New Rules Under Section 12(a)(2).  The new rules seek to address the discrepancy between the time at which an investor makes his or her investment decision, on the one hand, and the later time of availability of a final prospectus (and perhaps other information), on the other.  For purposes of Section 12(a)(2), the new rules establish liability based on the information conveyed to the investor at the time an investor enters into a contract for sale and becomes committed to the purchase of securities.  As a result, under the new rules, information delivered to an investor after the investor has made his or her investment decision will not be taken into account in determining whether an investor received all material information in connection with the sale of a security.  As a practical matter, the new rules will base liability on the preliminary prospectus or preliminary prospectus supplement (including any Exchange Act reports incorporated by reference) at the time the investor commits to purchase the security and any free writing prospectus that is provided to an investor.  Any modifications, clarifications and corrections in the final prospectus or prospectus supplement (including any subsequently filed Exchange Act reports) will not alter liability under Section 12(a)(2).  In addition, the new rules will make issuers in a primary offering a “seller” for purposes of Section 12(a)(2), which imposes liabilities on sellers of securities. 

Effectiveness

The new rules will be effective on December 1, 2005.  Until that date, issuers must continue to comply with the existing rules.  The relatively long transition period is intended to give issuers and underwriters an opportunity to modify their offering procedures to fit the new rules.

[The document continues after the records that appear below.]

Calculated properties

- β-Ga$_2$O$_3$, (20$\bar{1}$) face, terminated by half a layer of Ga, with 2 O beneath, from the bulk band edges: DFT-HSE06 ionization potential 8.5 eV
- CoGe [No. 62], (011) face, Ge-terminated, with Co beneath, from the bulk band edges: DFT-r2SCAN ionization potential 4.4 eV
- Ba$_2$InIrO$_6$ [No. 12], (001) face, terminated by half a layer of In, with O beneath, from the bulk band edges: DFT-HSE06 ionization potential 5.4 eV
- LiSrBi [No. 62], (001) face, Li-terminated, with Bi beneath, from the bulk band edges: r2SCAN+rVV10 ionization potential 2.8 eV
- Rb$_2$PdH$_4$ [No. 136], (100) face, H-terminated, with Rb$_2$PdH$_2$ beneath, from the bulk band edges: DFT-HSE06 ionization potential 5.5 eV
- ZnGa$_4$As$_4$S [No. 160], (11$\bar{2}$0) face, ZnGa$_4$As$_4$S-terminated, with ZnGa$_4$As$_4$S beneath, from the bulk band edges: DFT-HSE06 ionization potential 5.2 eV
- MnMoTeO6 [P21212], (013) surface, ending in half a plane of O over half a plane of Te, O (out of MnO2), half a plane of O, Mo, half a plane of O, half a plane of O, half a plane of O, MnO (out of MnO2), half a plane of Te, MnO2, half a plane of O and Mo, from the bulk band edges: r2SCAN+U+rVV10 ionization potential 6.2 eV
- cubic perovskite KMnF$_3$, (210) face, terminated by half a layer of KF, with MnF$_2$ beneath, from the bulk band edges: r2SCAN+U ionization potential 4.6 eV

*    A WKSI must have been in the reporting system for 12 months, be current in its reports and not be an “ineligible issuer.”  An “ineligible issuer” is defined in Rule 405 as, among others, an issuer that has failed to file its Exchange Act reports during the past 12 months; has entered bankruptcy within the past three years; has been convicted of violating certain provisions of the Exchange Act within the past three years; or has settled an anti-fraud action in a manner which enjoins future fraudulent behavior within the past three years, but only after the effective date of the rules.